Another interesting opportunity is data journalism and news application development: every project is on a 1-4 week deadline and because every news app / data visualization / ... is a standalone thing with no maintenance burden, you can mess around with new tech all you want, as long as you hit those deadlines.

There's also academia -- though even there, you will need to follow through and translate your learning into something you can communicate to the scientific community.

atemerev|10 years ago

There are not any bootcamps like that in Switzerland. Probably a good idea to organize one and hope I don't fail in organization minutiae again. :)

randomacct1234|10 years ago

While reading this I wondered in what country you life.
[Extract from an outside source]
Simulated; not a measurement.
{"formula": "Sr2Ir2In3Sn", "space_group": "Cm", "property": "Bader charges", "method": {"name": "r²SCAN, with Bader's analysis of the density", "program": "our DFT code", "known_error": "In our tests on over 100 crystals, our DFT code's and VASP's mean charges of an element differed by 0.01 e in the median, and by about 0.3 e at most, in perchlorates, where our DFT code's match a calculation with all the electrons."}, "notes": ["Sites are numbered by element in the order of the structure's list, and are given only where an element's atoms differ by 0.05 e or more.", "A Bader charge is not an oxidation state: in a salt it's usually smaller, and in an alloy it also counts how the atoms share the space.", "Our own script averages the atoms' charges, and gives any maximum of the density on a bond between two like atoms of a non-metal or metalloid to those atoms.", "Electrons between the atoms, as in an electride, count as an atom's unless the density has a maximum there.", "The values leave out spin–orbit coupling."], "values": {"mean_charges_e": {"Sr": 1.37, "Ir": -1.54, "In": 0.1, "Sn": 0.05}, "charges_of_unlike_sites_e": {"In1": 0.07, "In2": 0.16, "In3": 0.07}, "mean_basin_volumes_Å3": {"Sr": 19.4, "Ir": 27.7, "In": 24.8, "Sn": 26.0}}, "structure": {"cell": {"a": 11.176, "b": 4.417, "c": 7.883, "beta": 90.48}, "sites": [["Sr", "2a", 0, 0, 0], ["Sr", "2a", 0.1194, 0, 0.5013], ["Ir", "2a", 0.2758, 0, 0.9915], ["Ir", "2a", 0.8404, 0, 0.5041], ["In", "2a", 0.3999, 0, 0.3008], ["In", "2a", 0.4061, 0, 0.6927], ["In", "2a", 0.7177, 0, 0.197], ["Sn", "2a", 0.7188, 0, 0.8039]], "relaxed_in": "r²SCAN", "starting_structure": "a calculated one from the Open Quantum Materials Database"}, "ground_state": {"method": "r²SCAN", "program": "our DFT code", "energy_above_hull_meV_per_atom": 0, "magnetic_order": "none"}, "run_times": {"this_property": ["Our DFT code, r²SCAN single point with Bader charges (8 atoms, 540 k-points): 29 s on 16 vCPUs (AMD EPYC)."]}}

If it has more to do with the expectations from the people around you. I quite given up a so called regular life. I'm very interested in new stuff too (although I'm able to get through some boredom) and even start to appreciate this side of myself. I probably never will be the best in anything, but I never was anyway, so in the end it's for me just what I enjoy. I also like to teach stuff to others and in this case I'm rarely bored to repeat myself. I lived/live in Switzerland too. One another different thought: The companies I worked for (in Switzerland, big and small, but not Google or MS) never had something like a career for Engineering related fields where you gain some relevant benefits (most of my friends best benefit was that they now not even have paid overtime, are called Senior Engineer and get a irrelevant amount of few bucks more). After a few years the only possibility seems to get into project management which is for me too boring (yet). Maybe we should start a bootcamp in CH?